Reagan has charged the Office of Policy Development, under the leadership of Gary Bauer, with reviewing all existing regulations and policies. Bauer, a Southern Baptist, will issue a report in six months detailing any recommended changes, either in the form of legislation or presidential action.

In addition, under the order, agency and department heads must submit to Bauer’s office a written assessment of how new measures will “enhance family well-being.” The Office of Management and Budget will moniter compliance.

Family-Impact Criteria

In his family-impact statement, Reagan spelled out criteria that should be used in evaluating each government policy:

  • Does it strengthen or erode the stability of the family and marital commitment?
  • Does it strengthen or erode parental authority and rights?
  • Does it substitute government activity for family functions?
  • Does it increase or decrease family earnings?
  • Can the function of the policy be carried out by the family itself, or by a lower level of government?
  • What message does the policy send to young people?

“If a proposed policy doesn’t measure up, this office’s objections will be grounds to stop it until we resolve those differences,” said Bauer, in an interview with CHRISTIANITY TODAY. “If we can’t, then the issue is kicked on upstairs to the chief of staff or the President to decide whether or not to proceed.”
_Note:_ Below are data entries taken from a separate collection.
Computed values

| Crystal | Symmetry | System | measured | Theory | Remark | Result |
|---|---|---|---|---|---|---|
| CaZnGa$_{2}$ intermetallic | Cmcm, #63 | - | - | HSE | - | electronic density of states near the Fermi level (within about 0.2 eV) 0.270 states/eV per atom |
| rutile-type ZrO2 | P42/mnm | at 2 GPa | ZrO2 (P21/c) at ambient pressure: volume 11.70 Å³/atom (diffraction) | SCAN | - | volume 12.7 Å3/atom |
| InCu$_{2}$Sn$_{4}$ intermetallic | R$\bar{3}$m, #166 | on the lattice of AgCu2Sn4 | - | r²SCAN | - | electronic density of states near the Fermi level (within about 0.2 eV) 0.331 states/eV per atom |
| C1 Ge7 | Cm, #8 | - | - | vdW-DF3-opt2 | - | volume 20.1 Å3/atom |
| NaHS | I4/m | -1.2% biaxial strain in the (001) plane | - | GGA-PBEsol | - | energy relative to the unstrained structure 0.847 meV/atom; mean in-plane stress σ$_{∥}$ (positive = tensile) -0.709 GPa |
| Ta2Nb2CN | P3m1 | +2% biaxial strain in the (11-20) plane | - | PET-OMat-S (machine-learned potential) | - | energy relative to the unstrained structure 14.70 meV/atom; mean in-plane stress σ$_{∥}$ (positive = tensile) 8.195 GPa |
| Cd5 Mg1 Se4 Te2 | P3m1, #156 | - | - | PET-OMat-S (machine-learned potential) | without LO-TO splitting | highest-frequency Γ mode without LO–TO splitting 246 cm⁻¹ |
| BaBS3 | P1 | - | - | r2SCAN0 | - | theoretical E$_{gap}$ 3.37 eV |
| Sn2SeS3 | R-3m | -1.2% biaxial strain in the (0001) plane | - | r²SCAN | doubtful | relative permittivity ε$_{r}$ (electronic contribution, averaged over directions) 6.899; static refractive index n(0) averaged over directions 2.627 |
| Ba1 Mg2 S2 Se1 | Immm, #71 | +3% uniaxial strain along [001] | - | r²SCAN | - | unit-cell parameter a 4.114 Å; lattice constant b 5.228 Å; lattice parameter c 13.70 Å; theoretical density 3.708 g/cm^3; mean nearest-neighbor separation 2.679 Å; distance from sulfur to the closest atom in its first coordination shell 2.518 Å |
| WC-type WN | - | - | - | r2SCAN+rVV10 | - | theoretical E$_{gap}$ 0.00 eV |
| Ti$_{3}$In intermetallic | Fmmm, #69 | - | - | r2SCAN+D3(BJ)-ATM | - | volume 17.8 Å3/atom |
| Cl1 F6 K1 | R$\bar{3}$, #148 | +0.75% uniaxial strain along [11-20] | - | r²SCAN | without LO-TO splitting | highest-frequency Γ mode without LO–TO splitting 573 cm⁻¹ |
| Ba2 Mg1 O6 Sb1 | Fm$\bar{3}$m, #225 | - | - | GGA-PBEsol | - | volume 13.6 Å3/atom |
| barium molybdenum oxide BaMo$_{2}$O$_{4}$ | I4$_{1}$/amd, #141 | on the lattice of CaMo2O4 | - | GGA-PBEsol | - | theoretical E$_{gap}$ 0.00 eV |
| Ba1 Ga2 N4 Si1 | I$\bar{4}$2m, #121 | - | - | r²SCAN | - | hole eff. mass (directional harmonic avg.) 0.875 m0 |
| HfSc3Ta4Ga4 | I4mm | - | - | r²SCAN | - | electronic density of states near the Fermi level (within about 0.4 eV) 0.641 states/eV per atom; frequency of the highest optical mode at Γ in the computed cell 231.0 cm⁻¹ |
| Ca2 F2 Se1 | I4/mmm, #139 | - | - | r²SCAN | - | E$_{form}$ -3.42 eV atom⁻¹ |
| VSTe | R-3m | - | - | PBEsol+SOC | doubtful | magnetic moment 0.35 μ_B/atom |
| Ag2 Mg1 Se4 Si1 | I$\bar{4}$2m, #121 | +3% uniaxial strain along [001], other dimensions held | - | GGA-PBEsol | - | energy relative to the unstrained structure 4.689 meV/atom; uniaxial stress σ (positive in tension) 2.007 GPa |
| β-MoB | - | -1.6% biaxial strain in the (001) plane | - | r²SCAN | - | distance from boron to the furthest atom in its first coordination sphere 1.857 Å; strain perpendicular to the (001) plane 1.175 % |
| SrCuO2 | Cmcm | at 2.5 GPa | - | PET-MAD-S 1.6 (machine-learned potential) | - | volume 13.9 Å3/atom |
| Al1 Bi1 In1 Sb1 | Pmm2, #25 | -1.6% biaxial strain in the (010) plane | - | HSE | - | volume 32.8 Å3/atom |
| Br4 Ca1 Ge1 | C2/m, #12 | - | - | rVV10 | - | lowest zone-centre optic mode frequency (negative when imaginary) 24.06 cm⁻¹ |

The executive order puts into effect recommendations made by the White House Working Group on the Family in its 1986 report, “The Family: Preserving America’s Future.” Bauer served as chairman of the working group.

“The thing that struck us was that the bureaucracy here in Washington listens to all sorts of special interests who have high-powered lobbyists and lawyers,” Bauer said. “But the most important special-interest group of all, which is arguably the family, doesn’t have anybody who gets paid big money each year to tell the bureaucracy how to help them.”
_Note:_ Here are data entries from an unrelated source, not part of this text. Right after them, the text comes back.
Formula & Case & Method & Result \\
\hline
gaseous InF2Cl & name: chlorodifluoroindium & ωB97M-V without VV10//ωB97X-D3(BJ) & net dipole moment 1.25 D \\
gaseous SiH(CH3)2(OCH3) & - & ωB97X-D3(BJ) & net dipole moment 0.95 D \\
Ar–Y pair (neutral atoms, isolated) & lowest state found, positive when the dipole vector (− to +) points toward Y & scalar-relativistic r²SCAN & electric dipole moment μ(r = 3.25 Å) -1.41 D; electric dipole moment μ(r = 3.5 Å) -1.01 D \\
gaseous Al(OiPr)2 & name: diisopropoxoaluminium & ωB97M-V without VV10//ωB97X-D3(BJ) & net dipole moment 1.18 D \\
gaseous CH3NCO & - & PBE0-D3(BJ) & molecular dipole 2.94 D; ε_HOMO -8.12 eV; computed H-L gap 7.72 eV; vibrational energy at 0 K 133.6 kJ mol⁻¹; molar entropy in the standard state at 298 K 286 J/(mol K) \\
Ne–Zn pair (neutral atoms, isolated) & lowest state found, positive when the dipole vector (− to +) points toward Zn & scalar-relativistic r²SCAN & electric dipole moment μ(r = 1 Å) -4.48 D; electric dipole moment μ(r = 1.1 Å) -4.42 D; electric dipole moment μ(r = 1.2 Å) -4.22 D; electric dipole moment μ(r = 1.3 Å) -3.95 D; electric dipole moment μ(r = 1.4 Å) -3.66 D; electric dipole moment μ(r = 1.5 Å) -3.35 D \\
an isolated pair of neutral Xe and Pb atoms & lowest electronic state found, positive if the Pb end is positive & scalar-relativistic r²SCAN & electric dipole moment μ(r = 0.4 Å) -1.34 D; electric dipole moment μ(r = 0.45 Å) -1.63 D; electric dipole moment μ(r = 0.5 Å) -1.36 D; electric dipole moment μ(r = 0.6 Å) -1.63 D; electric dipole moment μ(r = 0.7 Å) -0.03 D; electric dipole moment μ(r = 0.8 Å) 0.44 D \\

The family-impact statement is similar to an environmental-impact statement that requires federal building projects to take into account potential environmental effects. Said Bauer: “This executive order is an attempt to force the bureaucracy not to consider the family as an afterthought, but to think of the family as easily as it thinks of the snail darter.”

According to Bauer, the White House is hoping the order will “put the family in the middle of the debate going into 1988.… Our feeling is that a new president, even of the other party, would be very reticent to repeal an executive order that requires the family to be put at the center of public policymaking. Our hope is that we’re going to leave behind a lasting change.”
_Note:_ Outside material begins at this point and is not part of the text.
Computed values

The etch step (*O)3SiF + CH3F(g) → (*O)2SiF2 + *OCH3 (CH3F breaking the Si-O back bond) on α-cristobalite SiO₂(101) surface with a coverage of 4.9 F/nm² (1.63 nm² cell) was studied in transition-state theory on r2SCAN+rVV10 (remark: this method missed its lab check on barriers), where its log10 of the rate of crossing the barrier in s⁻¹ (from the gas at 1 Torr, per free site, 25 °C) equals -37.8, its log10 of the rate of crossing the barrier in s⁻¹ (from the gas at 1 Torr, per free site, 250 °C) equals -20.4, its log10 of the rate of crossing the barrier in s⁻¹ (from the gas at 1 Torr, per free site, 600 °C) equals -10.9, its log10 of the rate constant of crossing the barrier in s⁻¹ (from the adsorbed state, 25 °C) equals -33.0, its log10 of the rate constant of crossing the barrier in s⁻¹ (from the adsorbed state, 250 °C) equals -13.8 and its log10 of the rate constant of crossing the barrier in s⁻¹ (from the adsorbed state, 600 °C) equals -3.5.
The reaction Si2H6(g) → Si2H5* + H* (dissociative adsorption) at two bonded surface atoms (bare Si and bare Si) on Si(110) surface with all other surface sites capped by H (1.25 nm² cell) was studied in transition-state theory on RPBE//r2SCAN+rVV10 (remark: r2SCAN+rVV10 missed its lab check on barriers), where its log10 of the rate of crossing the barrier in s⁻¹ (from the gas at 1 Torr, per free site, 400 °C) equals -2.7, its log10 of the rate of crossing the barrier in s⁻¹ (from the gas at 1 Torr, per free site, 600 °C) equals -1.7, its log10 of the rate of crossing the barrier in s⁻¹ (from the gas at 1 Torr, per free site, 800 °C) equals -1.0 and its log10 of the rate of crossing the barrier in s⁻¹ (from the gas at 1 Torr, per free site, 1000 °C) equals -0.5.
The reaction GeH3SiH3(g) + H* → SiH3* + GeH4(g) (exchange with a surface group; the two bonds swap partners) at a surface Ge atom next to Ge on hydrogen-covered Si(001) with a (2×1) reconstruction (2.36 nm² cell) was studied in transition-state theory on rev-vdW-DF2//r2SCAN+rVV10 (remark: not checked against measurements), where its log10 of the rate of crossing the barrier in s⁻¹ (from the gas at 1 Torr, per free site, 400 °C) equals -10.1, its log10 of the rate of crossing the barrier in s⁻¹ (from the gas at 1 Torr, per free site, 600 °C) equals -7.1, its log10 of the rate of crossing the barrier in s⁻¹ (from the gas at 1 Torr, per free site, 800 °C) equals -5.2, its log10 of the rate of crossing the barrier in s⁻¹ (from the gas at 1 Torr, per free site, 1000 °C) equals -3.8, its log10 of the rate constant of crossing the barrier in s⁻¹ (from the adsorbed state, 400 °C) equals -1.4 and its log10 of the rate constant of crossing the barrier in s⁻¹ (from the adsorbed state, 600 °C) equals 2.0.
Within transition-state theory on rev-vdW-DF2//r2SCAN+rVV10, the reaction SiH2Cl2(g) → SiHCl2* + H* (dissociative adsorption) at the two atoms of one dimer (bare Ge and bare Ge) on clean Ge(001)-2×1, strained by −1.5% in its plane (2.48 nm² cell) (remark: r2SCAN+rVV10 missed its lab check on barriers) is found to have a log10 of the rate of crossing the barrier in s⁻¹ (from the gas at 1 Torr, per free site, 300 °C) of -1.5, a log10 of the rate of crossing the barrier in s⁻¹ (from the gas at 1 Torr, per free site, 400 °C) of -1.1, a log10 of the rate of crossing the barrier in s⁻¹ (from the gas at 1 Torr, per free site, 500 °C) of -0.8, a log10 of the rate constant of crossing the barrier in s⁻¹ (from the adsorbed state, 300 °C) of 6.3, a log10 of the rate constant of crossing the barrier in s⁻¹ (from the adsorbed state, 400 °C) of 7.1 and a log10 of the rate constant of crossing the barrier in s⁻¹ (from the adsorbed state, 500 °C) of 7.6.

Profamily advocates say they are encouraged by Reagan’s initiative. Curt Smith, spokesman for U.S. Rep. Dan Coats (R-Ind.), a member of the House Select Committee on Children, Youth and Families, called the order a “positive development.”

“Not only will it require federal managers and departments to look at what programs might do to or for the family,” Smith said, “but it’s likely … it will also foster programs to bolster the family.”

Family Research Council President Jerry Regier called it “a profamily statement that finally has some teeth in it.… The question now is, do we have policymakers with the ability and fortitude to carry out the [executive] order?”